- What the task asks -
Each record beneath this line should be returned exactly as it is.

- Information -
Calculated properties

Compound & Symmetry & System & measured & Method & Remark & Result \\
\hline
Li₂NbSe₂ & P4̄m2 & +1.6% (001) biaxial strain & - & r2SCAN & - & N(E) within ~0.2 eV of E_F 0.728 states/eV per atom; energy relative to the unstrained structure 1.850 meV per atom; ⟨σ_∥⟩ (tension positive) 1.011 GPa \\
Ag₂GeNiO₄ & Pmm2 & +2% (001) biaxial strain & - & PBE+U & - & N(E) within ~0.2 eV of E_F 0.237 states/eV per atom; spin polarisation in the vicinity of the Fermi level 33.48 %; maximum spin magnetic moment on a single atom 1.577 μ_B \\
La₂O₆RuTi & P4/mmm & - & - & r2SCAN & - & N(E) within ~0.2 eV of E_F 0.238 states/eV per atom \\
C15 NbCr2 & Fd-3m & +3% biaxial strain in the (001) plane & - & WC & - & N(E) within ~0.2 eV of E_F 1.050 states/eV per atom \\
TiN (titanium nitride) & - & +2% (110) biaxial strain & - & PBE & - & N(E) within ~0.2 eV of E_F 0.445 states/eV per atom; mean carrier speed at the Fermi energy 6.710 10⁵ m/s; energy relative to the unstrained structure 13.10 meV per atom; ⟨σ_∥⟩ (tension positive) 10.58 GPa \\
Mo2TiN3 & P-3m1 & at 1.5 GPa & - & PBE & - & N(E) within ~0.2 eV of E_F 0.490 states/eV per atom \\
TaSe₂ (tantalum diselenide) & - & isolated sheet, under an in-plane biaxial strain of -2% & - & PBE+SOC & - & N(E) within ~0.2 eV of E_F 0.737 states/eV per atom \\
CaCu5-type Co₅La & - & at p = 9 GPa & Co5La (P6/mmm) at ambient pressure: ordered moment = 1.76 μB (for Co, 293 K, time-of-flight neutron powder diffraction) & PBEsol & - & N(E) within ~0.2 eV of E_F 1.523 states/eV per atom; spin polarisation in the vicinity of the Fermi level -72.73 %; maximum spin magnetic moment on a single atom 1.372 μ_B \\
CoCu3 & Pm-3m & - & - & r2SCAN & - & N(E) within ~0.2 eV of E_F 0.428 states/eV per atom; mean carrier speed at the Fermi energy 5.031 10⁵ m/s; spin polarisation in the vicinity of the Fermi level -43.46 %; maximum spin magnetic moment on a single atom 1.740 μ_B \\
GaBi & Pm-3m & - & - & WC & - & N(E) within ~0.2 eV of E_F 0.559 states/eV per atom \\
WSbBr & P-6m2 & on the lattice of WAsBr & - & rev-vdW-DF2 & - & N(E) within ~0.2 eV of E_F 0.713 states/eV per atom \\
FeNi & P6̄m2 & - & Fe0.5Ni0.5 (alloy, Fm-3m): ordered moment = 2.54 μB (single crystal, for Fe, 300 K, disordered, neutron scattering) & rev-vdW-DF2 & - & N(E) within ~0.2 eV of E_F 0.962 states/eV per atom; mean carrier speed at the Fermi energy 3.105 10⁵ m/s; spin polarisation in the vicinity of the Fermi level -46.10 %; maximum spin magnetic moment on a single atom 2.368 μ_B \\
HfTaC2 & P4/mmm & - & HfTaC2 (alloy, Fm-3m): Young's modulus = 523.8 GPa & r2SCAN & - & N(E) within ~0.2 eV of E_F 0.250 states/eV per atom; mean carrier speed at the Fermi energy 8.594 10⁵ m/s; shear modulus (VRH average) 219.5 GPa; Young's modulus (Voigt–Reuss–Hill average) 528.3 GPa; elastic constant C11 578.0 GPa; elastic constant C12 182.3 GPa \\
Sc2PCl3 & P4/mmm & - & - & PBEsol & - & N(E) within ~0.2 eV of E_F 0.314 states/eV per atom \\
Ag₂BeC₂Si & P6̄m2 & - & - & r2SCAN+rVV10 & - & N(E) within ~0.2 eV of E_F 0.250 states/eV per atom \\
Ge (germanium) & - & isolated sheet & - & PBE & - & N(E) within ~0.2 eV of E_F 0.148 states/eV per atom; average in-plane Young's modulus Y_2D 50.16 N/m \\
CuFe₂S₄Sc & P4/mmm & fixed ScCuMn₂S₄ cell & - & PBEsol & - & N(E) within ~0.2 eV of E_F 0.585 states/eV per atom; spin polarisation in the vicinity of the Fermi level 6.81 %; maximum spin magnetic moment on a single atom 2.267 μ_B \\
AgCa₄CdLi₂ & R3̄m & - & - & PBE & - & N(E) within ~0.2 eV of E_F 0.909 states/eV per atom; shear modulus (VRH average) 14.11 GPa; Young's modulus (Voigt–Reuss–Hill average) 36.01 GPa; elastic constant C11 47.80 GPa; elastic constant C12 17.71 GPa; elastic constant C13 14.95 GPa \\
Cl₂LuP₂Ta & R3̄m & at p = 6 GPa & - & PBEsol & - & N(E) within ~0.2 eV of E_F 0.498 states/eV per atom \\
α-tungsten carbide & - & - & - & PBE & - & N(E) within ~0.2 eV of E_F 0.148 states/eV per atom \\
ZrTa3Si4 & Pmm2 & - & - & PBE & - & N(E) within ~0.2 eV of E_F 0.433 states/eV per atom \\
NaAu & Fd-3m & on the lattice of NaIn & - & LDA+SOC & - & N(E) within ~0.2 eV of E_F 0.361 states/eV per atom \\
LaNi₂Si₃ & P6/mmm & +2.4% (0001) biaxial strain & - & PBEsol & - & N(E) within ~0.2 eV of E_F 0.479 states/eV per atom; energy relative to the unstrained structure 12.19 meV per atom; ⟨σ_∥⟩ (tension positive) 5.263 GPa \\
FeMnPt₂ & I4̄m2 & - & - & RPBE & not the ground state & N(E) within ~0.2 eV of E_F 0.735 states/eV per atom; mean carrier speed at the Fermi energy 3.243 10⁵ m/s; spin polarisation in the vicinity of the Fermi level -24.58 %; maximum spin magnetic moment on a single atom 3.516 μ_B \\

- Exercise output -
Calculated properties

Compound & Symmetry & System & measured & Method & Remark & Result \\
\hline
Li₂NbSe₂ & P4̄m2 & +1.6% (001) biaxial strain & - & r2SCAN & - & N(E) within ~0.2 eV of E_F 0.728 states/eV per atom; energy relative to the unstrained structure 1.850 meV per atom; ⟨σ_∥⟩ (tension positive) 1.011 GPa \\
Ag₂GeNiO₄ & Pmm2 & +2% (001) biaxial strain & - & PBE+U & - & N(E) within ~0.2 eV of E_F 0.237 states/eV per atom; spin polarisation in the vicinity of the Fermi level 33.48 %; maximum spin magnetic moment on a single atom 1.577 μ_B \\
La₂O₆RuTi & P4/mmm & - & - & r2SCAN & - & N(E) within ~0.2 eV of E_F 0.238 states/eV per atom \\
C15 NbCr2 & Fd-3m & +3% biaxial strain in the (001) plane & - & WC & - & N(E) within ~0.2 eV of E_F 1.050 states/eV per atom \\
TiN (titanium nitride) & - & +2% (110) biaxial strain & - & PBE & - & N(E) within ~0.2 eV of E_F 0.445 states/eV per atom; mean carrier speed at the Fermi energy 6.710 10⁵ m/s; energy relative to the unstrained structure 13.10 meV per atom; ⟨σ_∥⟩ (tension positive) 10.58 GPa \\
Mo2TiN3 & P-3m1 & at 1.5 GPa & - & PBE & - & N(E) within ~0.2 eV of E_F 0.490 states/eV per atom \\
TaSe₂ (tantalum diselenide) & - & isolated sheet, under an in-plane biaxial strain of -2% & - & PBE+SOC & - & N(E) within ~0.2 eV of E_F 0.737 states/eV per atom \\
CaCu5-type Co₅La & - & at p = 9 GPa & Co5La (P6/mmm) at ambient pressure: ordered moment = 1.76 μB (for Co, 293 K, time-of-flight neutron powder diffraction) & PBEsol & - & N(E) within ~0.2 eV of E_F 1.523 states/eV per atom; spin polarisation in the vicinity of the Fermi level -72.73 %; maximum spin magnetic moment on a single atom 1.372 μ_B \\
CoCu3 & Pm-3m & - & - & r2SCAN & - & N(E) within ~0.2 eV of E_F 0.428 states/eV per atom; mean carrier speed at the Fermi energy 5.031 10⁵ m/s; spin polarisation in the vicinity of the Fermi level -43.46 %; maximum spin magnetic moment on a single atom 1.740 μ_B \\
GaBi & Pm-3m & - & - & WC & - & N(E) within ~0.2 eV of E_F 0.559 states/eV per atom \\
WSbBr & P-6m2 & on the lattice of WAsBr & - & rev-vdW-DF2 & - & N(E) within ~0.2 eV of E_F 0.713 states/eV per atom \\
FeNi & P6̄m2 & - & Fe0.5Ni0.5 (alloy, Fm-3m): ordered moment = 2.54 μB (single crystal, for Fe, 300 K, disordered, neutron scattering) & rev-vdW-DF2 & - & N(E) within ~0.2 eV of E_F 0.962 states/eV per atom; mean carrier speed at the Fermi energy 3.105 10⁵ m/s; spin polarisation in the vicinity of the Fermi level -46.10 %; maximum spin magnetic moment on a single atom 2.368 μ_B \\
HfTaC2 & P4/mmm & - & HfTaC2 (alloy, Fm-3m): Young's modulus = 523.8 GPa & r2SCAN & - & N(E) within ~0.2 eV of E_F 0.250 states/eV per atom; mean carrier speed at the Fermi energy 8.594 10⁵ m/s; shear modulus (VRH average) 219.5 GPa; Young's modulus (Voigt–Reuss–Hill average) 528.3 GPa; elastic constant C11 578.0 GPa; elastic constant C12 182.3 GPa \\
Sc2PCl3 & P4/mmm & - & - & PBEsol & - & N(E) within ~0.2 eV of E_F 0.314 states/eV per atom \\
Ag₂BeC₂Si & P6̄m2 & - & - & r2SCAN+rVV10 & - & N(E) within ~0.2 eV of E_F 0.250 states/eV per atom \\
Ge (germanium) & - & isolated sheet & - & PBE & - & N(E) within ~0.2 eV of E_F 0.148 states/eV per atom; average in-plane Young's modulus Y_2D 50.16 N/m \\
CuFe₂S₄Sc & P4/mmm & fixed ScCuMn₂S₄ cell & - & PBEsol & - & N(E) within ~0.2 eV of E_F 0.585 states/eV per atom; spin polarisation in the vicinity of the Fermi level 6.81 %; maximum spin magnetic moment on a single atom 2.267 μ_B \\
AgCa₄CdLi₂ & R3̄m & - & - & PBE & - & N(E) within ~0.2 eV of E_F 0.909 states/eV per atom; shear modulus (VRH average) 14.11 GPa; Young's modulus (Voigt–Reuss–Hill average) 36.01 GPa; elastic constant C11 47.80 GPa; elastic constant C12 17.71 GPa; elastic constant C13 14.95 GPa \\
Cl₂LuP₂Ta & R3̄m & at p = 6 GPa & - & PBEsol & - & N(E) within ~0.2 eV of E_F 0.498 states/eV per atom \\
α-tungsten carbide & - & - & - & PBE & - & N(E) within ~0.2 eV of E_F 0.148 states/eV per atom \\
ZrTa3Si4 & Pmm2 & - & - & PBE & - & N(E) within ~0.2 eV of E_F 0.433 states/eV per atom \\
NaAu & Fd-3m & on the lattice of NaIn & - & LDA+SOC & - & N(E) within ~0.2 eV of E_F 0.361 states/eV per atom \\
LaNi₂Si₃ & P6/mmm & +2.4% (0001) biaxial strain & - & PBEsol & - & N(E) within ~0.2 eV of E_F 0.479 states/eV per atom; energy relative to the unstrained structure 12.19 meV per atom; ⟨σ_∥⟩ (tension positive) 5.263 GPa \\
FeMnPt₂ & I4̄m2 & - & - & RPBE & not the ground state & N(E) within ~0.2 eV of E_F 0.735 states/eV per atom; mean carrier speed at the Fermi energy 3.243 10⁵ m/s; spin polarisation in the vicinity of the Fermi level -24.58 %; maximum spin magnetic moment on a single atom 3.516 μ_B \\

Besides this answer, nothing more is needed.